According to a consent decree [PDF] filed by the FCC, the Commission received a complaint from a hotspot provider in 2014 that a company called Smart City Holdings — which operates large hotel and convention center telecom, broadband, and WiFi networks — was jamming the connections of certain people who used hotspots instead of paying to connect to their WiFi.
The FCC investigated and Smart City acknowledged that several of its venues — including convention centers in Cincinnati, Indianapolis, Orlando, and Phoenix — would identify hotspots that had comparable signal strengths to the Smart City networks, and then automatically transmit “deauthentication frames,” which inhibit the hotspot user from maintaining a connection between their hotspot and their other devices, to prevent them from working properly.
The FCC says that there is no evidence that Smart City was jamming these signals in response to any threats to its networks or users.

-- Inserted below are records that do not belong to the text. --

Simulation summary

formula  system  theory  remark  electron barrier (interface that the polarization points away from) [eV]  electron barrier (interface that the polarization points toward) [eV]  hole barrier (interface that the polarization points away from) [eV]  hole barrier (interface that the polarization points toward) [eV]
zero-bias MIM junction of FE Hf$_{0.5}$Zr$_{0.5}$O$_{2}$(111) (Pca2_1) with Ru(0001) on both sides  6 cation planes thick, ordered alloy, hcp Ru strained to fit the film, abrupt single-domain model, polarization counted from cubic fluorite, with 1 O added for each outermost cation at its top interface, polarized away from the top interface  TASK on r2SCAN+rVV10 geometries  the same calculation in HSE06 missed its lab check  3.16  2.43  2.10  2.83
shorted metal-insulator-metal capacitor with RhAl(110) electrodes and a wurtzite AlN(0001) dielectric  8-cation-layer film, RhAl electrodes (CsCl structure) strained to the film's lattice, monodomain, sharp interfaces  HSE06 band edges on the r2SCAN+rVV10 line-up  this method missed its lab check; the electrode is strained by up to 6.4%; sensitive to the k-mesh  3.21  3.07  2.45  2.60
short-circuited TiN(111)/AlN(0001)/TiN(111) capacitor with a wurtzite film and Ti-terminated electrodes  16 cation layers, mismatch taken up by straining the rock-salt TiN, abrupt interfaces, no domain walls  TASK on r2SCAN+rVV10 geometries  the same calculation in HSE06 missed its lab check; sensitive to spin  2.72  3.26  3.29  2.75
shorted metal-insulator-metal capacitor with MoSi$_{2}$(110) electrodes and a wurtzite AlN(0001) dielectric  8 cation planes thick, tetragonal MoSi2 strained to fit the film, abrupt single-domain model  PBEsol on r2SCAN+rVV10 geometries  the same calculation in HSE06 missed its lab check; an electrode reconstructed  2.31  2.26  1.91  1.96
MFM capacitor at V = 0 (film: Pca21 Hf$_{0.5}$Zr$_{0.5}$O$_{2}$ (001), both electrodes: TiN (111) with Ti termination)  8 cation planes thick, ordered alloy, rock-salt TiN strained to fit the film, abrupt single-domain model, polarization counted from cubic fluorite, with 1 O removed for each outermost cation at its top interface, polarized away from the top interface  PBEsol on r2SCAN+rVV10 geometries  the same calculation in HSE06 missed its lab check; the film became distorted at an interface  0.91  0.43  3.10  3.58
short-circuited metal-ferroelectric-metal capacitor of P4mm BaTiO$_{3}$(001) with RuO$_{2}$-terminated SrRuO$_{3}$(001) as the metal  17 cation planes thick, ending in BaO, cubic perovskite SrRuO3 strained to fit the film, abrupt single-domain model, with Ca in place of all the outermost cations at its top interface, polarized away from the top interface  LDA on r2SCAN+rVV10 geometries  the same calculation in HSE06 missed its lab check; sensitive to spin; a band edge is near the Fermi level in r2SCAN+rVV10, so carriers may spill into the film  0.75  0.04  1.00  1.72
parallel-plate capacitor of wurtzite-type AlN(0001) with both Nb(110) plates grounded  thickness 8 cation planes, bcc-Nb strained in plane to the ferroelectric, atomically sharp interfaces, monodomain  RPBE on r2SCAN+rVV10 geometries  the same calculation in HSE06 missed its lab check  1.87  2.35  2.49  2.00
zero-bias MIM junction of FE Hf$_{0.5}$Zr$_{0.5}$O$_{2}$(001) (Pca2_1) with W(110) on both sides  8 cation planes thick, ordered alloy, bcc W strained to fit the film, abrupt single-domain model, polarization counted from cubic fluorite, with W in place of all the outermost cations and 1 O added for each outermost cation at its top interface, polarized away from the top interface  PBEsol on r2SCAN+rVV10 geometries  the same calculation in HSE06 missed its lab check; the film became distorted at an interface  1.98  1.72  2.10  2.36
short-circuited Pt(001)/BaTiO$_{3}$(001)/Pt(001) capacitor with a tetragonal P4mm film  17 cation planes thick, ending in BaO, fcc Pt strained to fit the film, abrupt single-domain model  PBEsol with a finer k-mesh on r2SCAN+rVV10 geometries  the same calculation in HSE06 missed its lab check  0.47  0.91  1.37  0.92
a shorted capacitor of tetragonal (P4mm) PbTiO3 (001) between RuO2-ended SrRuO3(001) electrodes  17 cation planes thick, ending in PbO, cubic perovskite SrRuO3 strained to fit the film, abrupt single-domain model, with Ba in place of all the outermost cations at its top interface, polarized toward the top interface  RPBE on r2SCAN+rVV10 geometries  the same calculation in HSE06 missed its lab check; carriers spilled into the film in r2SCAN+rVV10, so barriers and fields reflect a pinned band edge, not the interface  0.93  -0.28  0.74  1.95
zero-bias MIM junction of FE ZrO$_{2}$(001) (Pca2_1) with Cu(111) on both sides  single-domain slab with 8 cation planes, fcc copper strained to fit it, atomically abrupt interfaces, polarization measured from the cubic fluorite structure  RPBE on r2SCAN+rVV10 geometries  the same calculation in HSE06 missed its lab check  1.74  2.04  2.20  1.91
a shorted capacitor of polar (Pca21) HfO2 (001) between IrAl(110) electrodes  8 cation planes thick, CsCl-type IrAl strained to fit the film, abrupt single-domain model, polarization counted from cubic fluorite  LDA on r2SCAN+rVV10 geometries  the same calculation in HSE06 missed its lab check; sensitive to the k-mesh  2.11  2.11  2.20  2.20
short-circuited Co/wz-GaN/Co heterostructure with all layers (0001)-oriented  8 cation planes thick, hcp Co strained to fit the film, abrupt single-domain model  RPBE on r2SCAN+rVV10 geometries  the same calculation in HSE06 missed its lab check; an electrode reconstructed; in GaN, electron barriers came out too high and hole barriers too low  0.60  1.07  1.40  0.93
a shorted capacitor of polar (Pca21) Hf0.5Zr0.5O2 (001) between Pd(111) electrodes  8 cation planes thick, ordered alloy, fcc Pd strained to fit the film, abrupt single-domain model, polarization counted from cubic fluorite  PBEsol with a finer k-mesh on r2SCAN+rVV10 geometries  the same calculation in HSE06 missed its lab check; the electrode is strained by up to 5.4%  2.18  2.49  1.86  1.55
a shorted capacitor of polar (Pca21) Hf0.5Zr0.5O2 (001) between Pt(111) electrodes  8 cation planes thick, ordered alloy, fcc Pt strained to fit the film, abrupt single-domain model, polarization counted from cubic fluorite  PBEsol on r2SCAN+rVV10 geometries  the same calculation in HSE06 missed its lab check; the electrode is strained by up to 5.7%; an electrode reconstructed  2.45  2.57  1.57  1.45
short-circuited Ag(001)/KNbO$_{3}$(001)/Ag(001) capacitor with a tetragonal P4mm film  17 cation planes thick, ending in KO, fcc Ag strained to fit the film, abrupt single-domain model  LDA on r2SCAN+rVV10 geometries  the same calculation in HSE06 missed its lab check; sensitive to the k-mesh; carriers spilled into the film in r2SCAN+rVV10, so barriers and fields reflect a pinned band edge, not the interface  1.57  0.93  -0.06  0.59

The goal of the blocking, alleges the FCC’s Enforcement Bureau, was to drive exhibitors and visitors to these convention centers to pay a fee to access the Smart City networks.
Smart City did, after being told about the FCC investigation, tell its network managers to stop the deauthentication. But the company still must pay a $750,000 civil penalty.
“It is unacceptable for any company to charge consumers exorbitant fees to access the Internet while at the same time blocking them from using their own personal Wi-Fi hotspots to access the Internet,” said Travis LeBlanc, Chief of the FCC’s Enforcement Bureau. “All companies who seek to use technologies that block FCC-approved Wi-Fi connections are on notice that such practices are patently unlawful.”
The Smart City settlement is larger than last year’s deal with Marriott over similar allegations. In that case, the hotel mega-chain agreed to pay a $600,000 penalty after the FCC learned it had been blocking independent hotspot signals at its Gaylord Opryland Hotel and Convention Center in Nashville.